Biographical / Historical

Camille Guerin-Gonzales obtained her Ph.D. in History from the University of California Riverside in 1985, and taught at the University of Colorado at Boulder, Oberlin College, and University of California Los Angeles before arriving at the University of Wisconsin-Madison in 2001. Her first book "Mexican Workers, American Dreams" was published in 1994.

Professor Guerin-Gonzales became the director of the Chicana/o Studies program at UW-Madison in 2003, and under her direction the name was changed to Chican@ and Latin@ Studies, the program gained 15 new faculty affiliates and greatly increased the number of students seeking the Certificate in Chican@ and Latin@ Studies. Professor Guerin-Gonzales had been active in Chican@ Studies in her earlier positions as well, serving as the Faculty Advisor to "El Movimento Estudantil Chicano de Atztlan" (MEChA) at Colorado-Boulder and in the same capacity to La Union de Estudiantes Latinos at Oberlin. In addition, Guerin-Gonzales was one of six founding faculty of the Cesar Chavez Center for Interdisciplinary Chicana and Chicano Studies at UCLA.

Professor Guerin-Gonzales's research centered on labor history and working class identity in the United States and beyond. Her earlier work examined migrant labor, particularly Mexican laborers in California, and its position within the formation of the American Dream.

Her unfinished book project "Mapping Working-Class Struggle in Appalachia, South Wales, and the American Southwest" sought to connect and analyze the experience and identity formation of working class communities in the aforementioned three coal mining regions. The work tracks the development of coal mining communities through both space and time, interrogating the ways that violent struggle forms lasting connections between individuals and labor movements, the complex encounter between racial and ethnic background and working class culture, and the ways in which labor struggles enter popular culture through films and amusement parks. Her research included documents from various archives in all three geographic regions and other large archival institutions and relied heavily on an enormous corpus of oral histories conducted in many different places and times between the 1970s and the early 2000s.

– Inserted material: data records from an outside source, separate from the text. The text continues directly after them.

Relaxed structures from a DFT study of Rh on Mo's site at the 1/2⟨111⟩ 71° mixed dislocation in Mo (Im-3m)

They can include metastable forms and reference structures, such as a clean host or a free molecule. Learned potentials proposed many of the starting structures, and made any amorphous part.

The defect in the dipole's cell (Mo608Rh), relaxed in PBEsol with the first 426 atoms held:
609
Lattice="37.2058 0 -0.4518 1.2365 31.0146 0.4354 0 0 8.1315" pbc="T T T"
Mo 36.503 13.11 -0.17
Mo 32.739 15.192 -0.154
Mo 25.064 1.937 -0.149
Mo 32.927 1.933 -0.083
Mo 28.993 4.07 -0.117
Mo 36.82 4.25 -0.085
Mo 21.181 4.267 -0.144
Mo 25.13 6.333 -0.12
Mo 32.86 6.316 -0.112
Mo 17.371 6.608 -0.111
Mo 28.992 8.49 -0.117
Mo 36.648 8.634 -0.127
Mo 21.357 8.67 -0.1
Mo 32.789 10.741 -0.128
Mo 25.204 10.775 -0.101
Mo 28.992 12.929 -0.115
Mo 21.506 13.174 -0.055
Mo 25.257 15.262 -0.067
Mo 13.905 9.036 0.001
Mo 17.725 11.089 -0.047
Mo 21.602 17.72 0.013
Mo 25.364 19.785 -0.009
Mo 10.41 11.468 0.111
Mo 25.914 24.302 0.098
Mo 22.092 26.64 0.133
Mo 6.924 9.01 0.228
Mo 2.95 15.581 0.2
Mo 26.207 28.594 0.22
Mo 22.271 30.952 0.219
Mo 3.434 6.584 0.337
Mo 3.089 11.046 0.273
Mo 30.236 26.26 0.323
Mo 30.23 30.675 0.32
Mo 3.693 2.279 0.429
Mo 7.634 4.643 0.438
Mo 34.261 28.602 0.422
Mo 38.205 30.953 0.424
Mo 34.562 24.32 0.545
Mo 11.747 2.535 0.604
Mo 19.779 2.158 0.719
Mo 15.888 4.507 0.737
Mo 11.963 6.821 0.708
Mo 35.222 15.301 0.719
Mo 35.098 19.82 0.652
Mo 31.366 21.813 0.748
Mo 27.685 1.873 0.775
Mo 35.569 2.031 0.842
Mo 31.592 4.093 0.797
Mo 23.794 4.17 0.767
Mo 27.705 6.286 0.785
Mo 35.445 6.386 0.794
Mo 19.969 6.503 0.786
Mo 31.546 8.502 0.784
Mo 23.896 8.584 0.795
Mo 16.336 8.886 0.841
Mo 27.727 10.72 0.792
Mo 35.31 10.815 0.764
Mo 20.198 10.967 0.831
Mo 31.505 12.939 0.774
Mo 23.987 13.062 0.827
Mo 27.742 15.172 0.808
Mo 31.481 17.376 0.753
Mo 27.792 19.628 0.838
Mo 20.321 15.509 0.894
Mo 24.059 17.587 0.887
Mo 24.305 22.133 0.948
Mo 9.275 9.206 1.041
Mo 12.848 11.391 0.952
Mo 1.182 26.657 0.961
Mo 5.542 11.198 1.137
Mo 1.664 17.777 1.082
Mo 28.678 24.198 1.081
Mo 24.753 26.512 1.052
Mo 20.862 28.861 1.069
Mo 24.936 30.825 1.146
Mo 6.079 6.699 1.244
Mo 1.978 8.735 1.219
Mo 1.771 13.242 1.159
Mo 28.894 28.484 1.185
Mo 2.253 4.361 1.279
Mo 32.871 30.719 1.268
Mo 2.436 0.066 1.365
Mo 6.379 2.417 1.367
Mo 33.007 26.376 1.351
Mo 36.948 28.74 1.36
Mo 10.405 4.759 1.465
Mo 37.551 19.973 1.516
Mo 37.207 24.435 1.452
Mo 18.37 0.067 1.57
Mo 22.428 2.039 1.639
Mo 14.434 2.425 1.569
Mo 37.691 15.438 1.589
Mo 33.953 17.482 1.607
Mo 33.717 22.009 1.561
Mo 30.302 1.872 1.702
Mo 26.396 4.1 1.68
Mo 34.199 4.157 1.712
Mo 18.549 4.379 1.656
Mo 30.28 6.28 1.691
Mo 22.553 6.41 1.687
Mo 14.726 6.717 1.691
Mo 26.442 8.519 1.693
Mo 34.1 8.553 1.686
Mo 18.83 8.77 1.719
Mo 30.258 10.707 1.687
Mo 22.694 10.862 1.719
Mo 26.483 12.975 1.71
Mo 34.012 13.005 1.66
Mo 30.241 15.144 1.683
Mo 30.231 19.551 1.678
Mo 15.277 11.234 1.798
Mo 19.039 13.299 1.776
Mo 22.786 15.382 1.77
Mo 26.517 17.452 1.752
Mo 22.916 19.93 1.836
Mo 26.736 21.983 1.788
Mo 11.562 9.219 1.891
Mo 23.269 24.411 1.9
Mo 7.973 11.368 1.982
Mo 4.231 13.387 2.03
Mo 27.464 26.366 2.005
Mo 23.527 28.731 1.992
Mo 0.83 6.478 2.149
Mo 4.482 8.855 2.097
Mo 0.609 10.919 2.105
Mo 27.591 30.718 2.084
Mo 1.02 2.149 2.216
Mo 4.919 4.491 2.198
Mo 8.834 6.815 2.218
Mo 31.571 28.487 2.169
Mo 35.532 30.827 2.206
Mo 9.07 2.532 2.331
Mo 31.807 24.203 2.282
Mo 35.722 26.528 2.302
Mo 36.159 22.164 2.403
Mo 17.114 2.289 2.507
Mo 13.177 4.653 2.495
Mo 36.503 13.11 2.54
Mo 36.41 17.632 2.47
Mo 32.668 19.651 2.517
Mo 25.064 1.937 2.562
Mo 32.927 1.933 2.628
Mo 28.993 4.07 2.593
Mo 36.82 4.25 2.625
Mo 21.181 4.267 2.567
Mo 25.13 6.333 2.59
Mo 32.86 6.316 2.599
Mo 17.371 6.608 2.6
Mo 28.992 8.49 2.594
Mo 36.648 8.634 2.584
Mo 21.357 8.67 2.61
Mo 32.789 10.741 2.583
Mo 25.204 10.775 2.61
Mo 28.992 12.929 2.596
Mo 32.739 15.192 2.556
Mo 25.257 15.262 2.644
Mo 28.991 17.365 2.607
Mo 29.079 21.8 2.609
Mo 13.905 9.036 2.712
Mo 17.725 11.089 2.663
Mo 21.506 13.174 2.656
Mo 21.602 17.72 2.723
Mo 25.364 19.785 2.702
Mo 2.414 28.87 2.735
Mo 10.41 11.467 2.822
Mo 25.915 24.302 2.808
Mo 22.092 26.64 2.843
Mo 6.924 9.01 2.939
Mo 2.95 15.581 2.911
Mo 26.207 28.594 2.931
Mo 22.271 30.952 2.93
Mo 3.434 6.584 3.047
Mo 3.089 11.046 2.983
Mo 30.236 26.26 3.034
Mo 30.23 30.675 3.031
Mo 3.693 2.279 3.139
Mo 7.634 4.643 3.148
Mo 34.261 28.602 3.132
Mo 38.205 30.953 3.135
Mo 11.747 2.535 3.315
Mo 34.562 24.32 3.256
Mo 19.779 2.158 3.43
Mo 15.888 4.507 3.448
Mo 11.963 6.821 3.419
Mo 35.222 15.301 3.429
Mo 35.098 19.82 3.363
Mo 27.685 1.873 3.485
Mo 31.592 4.093 3.508
Mo 23.794 4.17 3.477
Mo 27.705 6.286 3.495
Mo 35.445 6.386 3.505
Mo 19.969 6.503 3.497
Mo 31.546 8.502 3.495
Mo 23.896 8.584 3.505
Mo 27.727 10.72 3.502
Mo 35.31 10.815 3.475
Mo 20.198 10.967 3.542
Mo 31.505 12.939 3.485
Mo 23.987 13.062 3.537
Mo 27.742 15.172 3.518
Mo 31.481 17.376 3.464
Mo 27.792 19.628 3.548
Mo 31.366 21.813 3.458
Mo 35.569 2.031 3.553
Mo 16.336 8.886 3.552
Mo 20.321 15.509 3.605
Mo 24.059 17.587 3.598
Mo 12.848 11.391 3.662
Mo 24.305 22.133 3.658
Mo 1.182 26.657 3.671
Mo 9.274 9.205 3.752
Mo 5.542 11.198 3.848
Mo 1.664 17.777 3.792
Mo 28.677 24.197 3.791
Mo 24.753 26.512 3.762
Mo 20.862 28.861 3.78
Mo 1.978 8.735 3.929
Mo 1.771 13.242 3.869
Mo 28.894 28.484 3.895
Mo 24.936 30.825 3.857
Mo 2.253 4.361 3.99
Mo 6.079 6.699 3.954
Mo 32.871 30.719 3.978
Mo 2.436 0.066 4.075
Mo 6.379 2.417 4.078
Mo 33.007 26.376 4.062
Mo 36.948 28.74 4.071
Mo 10.405 4.759 4.176
Mo 37.551 19.973 4.227
Mo 37.207 24.435 4.163
Mo 18.37 0.067 4.28
Mo 22.428 2.039 4.349
Mo 14.434 2.425 4.279
Mo 37.691 15.438 4.299
Mo 33.953 17.482 4.318
Mo 33.717 22.009 4.271
Mo 30.302 1.872 4.413
Mo 26.396 4.1 4.39
Mo 34.199 4.157 4.423
Mo 18.549 4.379 4.367
Mo 30.28 6.28 4.402
Mo 22.553 6.41 4.398
Mo 14.726 6.717 4.402
Mo 26.442 8.519 4.404
Mo 34.1 8.553 4.396
Mo 18.83 8.77 4.429
Mo 30.258 10.707 4.397
Mo 22.694 10.862 4.429
Mo 26.483 12.975 4.42
Mo 34.012 13.005 4.37
Mo 30.241 15.144 4.393
Mo 30.231 19.551 4.388
Mo 15.277 11.234 4.509
Mo 19.039 13.299 4.487
Mo 22.786 15.382 4.48
Mo 26.517 17.452 4.462
Mo 22.916 19.93 4.547
Mo 26.736 21.983 4.498
Mo 11.562 9.219 4.602
Mo 23.269 24.411 4.61
Mo 7.973 11.368 4.693
Mo 4.231 13.387 4.741
Mo 27.464 26.366 4.715
Mo 23.527 28.731 4.703
Mo 4.482 8.855 4.808
Mo 0.609 10.919 4.816
Mo 27.591 30.718 4.794
Mo 1.02 2.149 4.926
Mo 4.919 4.491 4.909
Mo 0.83 6.478 4.86
Mo 8.834 6.815 4.928
Mo 31.571 28.487 4.879
Mo 35.532 30.827 4.917
Mo 9.07 2.532 5.041
Mo 31.806 24.204 4.992
Mo 35.722 26.528 5.012
Mo 36.159 22.164 5.113
Mo 17.114 2.289 5.218
Mo 13.177 4.653 5.205
Mo 36.41 17.632 5.18
Mo 32.668 19.651 5.228
Mo 25.064 1.937 5.272
Mo 32.927 1.933 5.338
Mo 28.993 4.07 5.304
Mo 36.82 4.25 5.336
Mo 21.181 4.267 5.277
Mo 25.13 6.333 5.301
Mo 32.86 6.316 5.309
Mo 17.371 6.608 5.31
Mo 28.992 8.49 5.304
Mo 36.648 8.634 5.294
Mo 21.357 8.67 5.321
Mo 32.788 10.741 5.293
Mo 25.204 10.775 5.32
Mo 28.992 12.929 5.307
Mo 36.503 13.11 5.251
Mo 32.739 15.192 5.267
Mo 28.991 17.365 5.318
Mo 29.079 21.8 5.319
Mo 13.905 9.036 5.422
Mo 17.725 11.089 5.374
Mo 21.506 13.174 5.366
Mo 25.257 15.262 5.354
Mo 21.602 17.721 5.434
Mo 25.364 19.785 5.412
Mo 2.414 28.87 5.445
Mo 10.41 11.467 5.532
Mo 25.914 24.302 5.519
Mo 6.924 9.01 5.649
Mo 2.95 15.581 5.621
Mo 22.092 26.64 5.554
Mo 26.207 28.594 5.641
Mo 22.271 30.952 5.64
Mo 3.089 11.046 5.694
Mo 30.235 26.26 5.744
Mo 30.23 30.675 5.741
Mo 3.693 2.279 5.85
Mo 3.434 6.584 5.758
Mo 34.261 28.602 5.843
Mo 38.205 30.953 5.845
Mo 7.634 4.642 5.859
Mo 11.747 2.535 6.025
Mo 34.561 24.32 5.966
Mo 19.779 2.158 6.14
Mo 11.963 6.821 6.129
Mo 35.222 15.301 6.14
Mo 35.098 19.82 6.073
Mo 27.685 1.873 6.196
Mo 31.592 4.093 6.218
Mo 23.794 4.17 6.188
Mo 15.888 4.507 6.158
Mo 27.705 6.286 6.206
Mo 35.445 6.386 6.215
Mo 19.969 6.503 6.207
Mo 31.546 8.502 6.205
Mo 23.896 8.584 6.216
Mo 27.727 10.72 6.213
Mo 35.31 10.815 6.185
Mo 31.505 12.939 6.195
Mo 23.987 13.062 6.248
Mo 27.742 15.172 6.229
Mo 31.481 17.376 6.174
Mo 31.366 21.813 6.169
Mo 35.569 2.031 6.263
Mo 16.336 8.886 6.262
Mo 20.198 10.967 6.252
Mo 20.321 15.509 6.315
Mo 24.059 17.587 6.308
Mo 27.792 19.628 6.259
Mo 12.848 11.39 6.373
Mo 24.305 22.133 6.369
Mo 1.182 26.657 6.382
Mo 9.274 9.206 6.463
Mo 1.664 17.777 6.503
Mo 28.677 24.197 6.502
Mo 24.753 26.512 6.473
Mo 20.862 28.861 6.49
Mo 1.978 8.735 6.64
Mo 5.542 11.198 6.558
Mo 1.771 13.242 6.58
Mo 28.894 28.484 6.606
Mo 24.936 30.826 6.567
Mo 2.253 4.361 6.7
Mo 6.079 6.699 6.665
Mo 32.871 30.719 6.689
Mo 2.436 0.066 6.786
Mo 6.379 2.417 6.789
Mo 33.007 26.376 6.772
Mo 36.948 28.74 6.781
Mo 10.405 4.758 6.887
Mo 37.551 19.973 6.937
Mo 37.207 24.435 6.873
Mo 18.37 0.067 6.991
Mo 14.434 2.425 6.99
Mo 37.691 15.438 7.009
Mo 33.953 17.482 7.028
Mo 33.717 22.009 6.981
Mo 30.302 1.872 7.124
Mo 22.428 2.039 7.06
Mo 26.396 4.1 7.101
Mo 34.199 4.157 7.134
Mo 18.549 4.379 7.078
Mo 30.28 6.28 7.113
Mo 22.553 6.41 7.109
Mo 14.726 6.717 7.113
Mo 26.442 8.519 7.115
Mo 34.1 8.553 7.107
Mo 18.83 8.77 7.14
Mo 30.258 10.707 7.108
Mo 22.694 10.862 7.14
Mo 26.483 12.975 7.131
Mo 34.012 13.005 7.081
Mo 30.241 15.144 7.104
Mo 30.231 19.551 7.098
Mo 15.277 11.234 7.22
Mo 19.039 13.299 7.198
Mo 22.786 15.382 7.191
Mo 26.517 17.452 7.172
Mo 26.736 21.983 7.208
Mo 11.562 9.219 7.313
Mo 22.916 19.93 7.257
Mo 23.269 24.411 7.32
Mo 7.973 11.368 7.404
Mo 27.464 26.366 7.425
Mo 23.527 28.731 7.413
Mo 4.482 8.855 7.519
Mo 0.609 10.919 7.527
Mo 4.231 13.387 7.452
Mo 27.591 30.718 7.504
Mo 1.02 2.149 7.637
Mo 4.919 4.491 7.62
Mo 0.83 6.478 7.571
Mo 8.834 6.815 7.639
Mo 31.571 28.487 7.589
Mo 35.532 30.827 7.627
Mo 31.807 24.204 7.702
Mo 35.722 26.528 7.722
Mo 9.07 2.532 7.752
Mo 36.159 22.164 7.823
Mo 17.114 2.289 7.929
Mo 13.177 4.653 7.916
Mo 36.41 17.632 7.89
Mo 32.668 19.651 7.938
Mo 28.991 17.365 8.028
Mo 29.078 21.8 8.029
Mo 2.414 28.87 8.156
Mo 14.124 13.567 0.037
Mo 17.855 15.637 0.018
Mo 10.4 15.876 0.106
Mo 21.81 22.249 0.07
Mo 6.689 13.537 0.182
Mo 7.771 0.299 0.522
Mo 15.705 0.193 0.642
Mo 16.581 13.433 0.902
Mo 5.073 28.986 0.947
Mo 9.161 13.644 1.036
Mo 12.898 15.849 0.981
Mo 16.653 17.959 0.962
Mo 9.138 18.082 1.014
Mo 20.442 20.052 0.958
Mo 5.335 20.205 1.025
Mo 12.931 20.269 0.989
Mo 1.457 22.284 1.022
Mo 16.744 22.434 0.993
Mo 9.058 22.518 0.994
Mo 20.67 24.515 1.003
Mo 5.2 24.632 0.994
Mo 12.953 24.765 0.991
Mo 16.844 26.846 1.021
Mo 9.05 26.924 0.991
Mo 12.954 29.142 1.013
Mo 5.419 15.719 1.071
Mo 10.411 0.343 1.469
Mo 19.135 17.845 1.843
Mo 11.65 13.654 1.893
Mo 7.902 15.826 1.944
Mo 15.385 15.756 1.855
Mo 11.65 18.094 1.904
Mo 15.433 20.245 1.89
Mo 7.858 20.28 1.917
Mo 19.285 22.348 1.89
Mo 3.993 22.384 1.914
Rh 11.652 22.529 1.905
Mo 7.784 24.699 1.9
Mo 15.507 24.683 1.909
Mo 3.822 26.768 1.874
Mo 19.46 26.752 1.932
Mo 11.648 26.942 1.905
Mo 7.714 29.086 1.872
Mo 15.577 29.082 1.936
Mo 4.139 17.909 1.959
Mo 5.11 0.191 2.293
Mo 13.049 0.3 2.415
Mo 14.123 13.568 2.748
Mo 17.855 15.638 2.728
Mo 10.401 15.877 2.817
Mo 6.632 18.016 2.84
Mo 14.157 18.046 2.79
Mo 2.828 20.1 2.846
Mo 17.945 20.157 2.78
Mo 10.366 20.282 2.822
Mo 21.81 22.249 2.781
Mo 6.543 22.465 2.814
Mo 14.237 22.5 2.817
Mo 2.606 24.541 2.801
Mo 18.085 24.608 2.812
Mo 10.343 24.769 2.818
Mo 6.444 26.859 2.787
Mo 14.244 26.917 2.819
Mo 10.341 29.143 2.796
Mo 6.688 13.536 2.893
Mo 18.212 28.979 2.859
Mo 7.769 0.3 3.232
Mo 15.705 0.193 3.353
Mo 16.581 13.433 3.612
Mo 9.16 13.643 3.747
Mo 12.899 15.848 3.691
Mo 16.653 17.957 3.672
Mo 9.131 18.07 3.73
Mo 20.444 20.052 3.669
Mo 5.334 20.205 3.735
Mo 12.895 20.334 3.685
Mo 1.458 22.283 3.732
Mo 16.756 22.435 3.71
Mo 9.136 22.516 3.69
Mo 20.672 24.515 3.713
Mo 5.198 24.631 3.704
Mo 12.915 24.695 3.687
Mo 16.845 26.848 3.732
Mo 9.044 26.934 3.707
Mo 5.072 28.987 3.657
Mo 12.956 29.143 3.723
Mo 5.419 15.718 3.781
Mo 10.41 0.342 4.179
Mo 11.649 13.655 4.603
Mo 15.384 15.758 4.565
Mo 19.134 17.846 4.554
Mo 11.651 18.093 4.613
Mo 15.434 20.243 4.6
Mo 7.854 20.279 4.627
Mo 19.28 22.349 4.601
Mo 3.995 22.384 4.626
Mo 11.648 22.528 4.642
Mo 7.782 24.7 4.611
Mo 15.509 24.686 4.62
Mo 3.823 26.769 4.584
Mo 19.459 26.751 4.642
Mo 11.65 26.946 4.616
Mo 7.717 29.083 4.584
Mo 15.576 29.08 4.647
Mo 7.904 15.829 4.655
Mo 4.14 17.908 4.67
Mo 5.11 0.19 5.004
Mo 13.05 0.301 5.125
Mo 17.855 15.638 5.439
Mo 14.123 13.567 5.458
Mo 10.4 15.875 5.528
Mo 14.151 18.057 5.493
Mo 17.948 20.158 5.491
Mo 10.385 20.313 5.522
Mo 21.809 22.249 5.491
Mo 6.558 22.465 5.517
Mo 14.197 22.499 5.516
Mo 2.606 24.541 5.512
Mo 18.088 24.609 5.523
Mo 10.362 24.736 5.517
Mo 6.442 26.861 5.497
Mo 14.235 26.904 5.521
Mo 10.34 29.146 5.507
Mo 6.689 13.538 5.603
Mo 6.63 18.014 5.552
Mo 2.827 20.1 5.556
Mo 18.213 28.979 5.569
Mo 7.77 0.299 5.943
Mo 15.704 0.192 6.064
Mo 16.581 13.434 6.323
Mo 12.899 15.847 6.401
Mo 16.654 17.957 6.381
Mo 9.144 18.093 6.443
Mo 20.442 20.052 6.379
Mo 5.332 20.204 6.445
Mo 12.913 20.3 6.42
Mo 1.459 22.284 6.443
Mo 16.729 22.435 6.423
Mo 9.098 22.516 6.427
Mo 20.671 24.516 6.424
Mo 5.196 24.632 6.414
Mo 12.934 24.73 6.425
Mo 16.847 26.849 6.442
Mo 9.058 26.912 6.42
Mo 5.072 28.986 6.368
Mo 12.955 29.144 6.434
Mo 9.161 13.643 6.457
Mo 5.419 15.719 6.492
Mo 10.412 0.342 6.89
Mo 11.65 13.655 7.314
Mo 15.383 15.759 7.275
Mo 19.134 17.845 7.264
Mo 11.649 18.093 7.325
Mo 15.436 20.245 7.311
Mo 7.856 20.277 7.338
Mo 19.283 22.349 7.31
Mo 3.997 22.384 7.335
Mo 11.648 22.529 7.3
Mo 7.783 24.702 7.321
Mo 15.51 24.682 7.33
Mo 3.822 26.768 7.295
Mo 11.646 26.946 7.326
Mo 7.715 29.085 7.293
Mo 7.903 15.827 7.365
Mo 4.139 17.909 7.38
Mo 19.458 26.752 7.353
Mo 15.575 29.078 7.356
Mo 5.109 0.191 7.714
Mo 13.05 0.301 7.836
Mo 14.164 18.033 8.206
Mo 17.946 20.158 8.201
Mo 6.531 22.465 8.23
Mo 2.605 24.54 8.223
Mo 18.086 24.608 8.234
Mo 6.444 26.861 8.208
Mo 14.25 26.928 8.235
Mo 10.34 29.144 8.218
Mo 6.631 18.015 8.261
Mo 2.826 20.1 8.267
Mo 10.403 20.348 8.258
Mo 14.158 22.5 8.253
Mo 10.381 24.702 8.254
Mo 18.213 28.98 8.281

Before her retirement, she taught courses at both the undergraduate and graduate level on U.S. labor and working-class history, on social movements, on comparative race and nationalisms, on Chicana/o and Latina/o history, on immigration history, and on the history of the U.S. Southwest. She spoke to community audiences gathered by humanities councils, labor unions, student organizations, and Latina/o advocacy groups. In addition to her many professional affiliations, she was a founding member of Mujeres Activas en Letras y Cambio Social (MALCS), and of the Labor and Working-Class History Association (LAWCHA).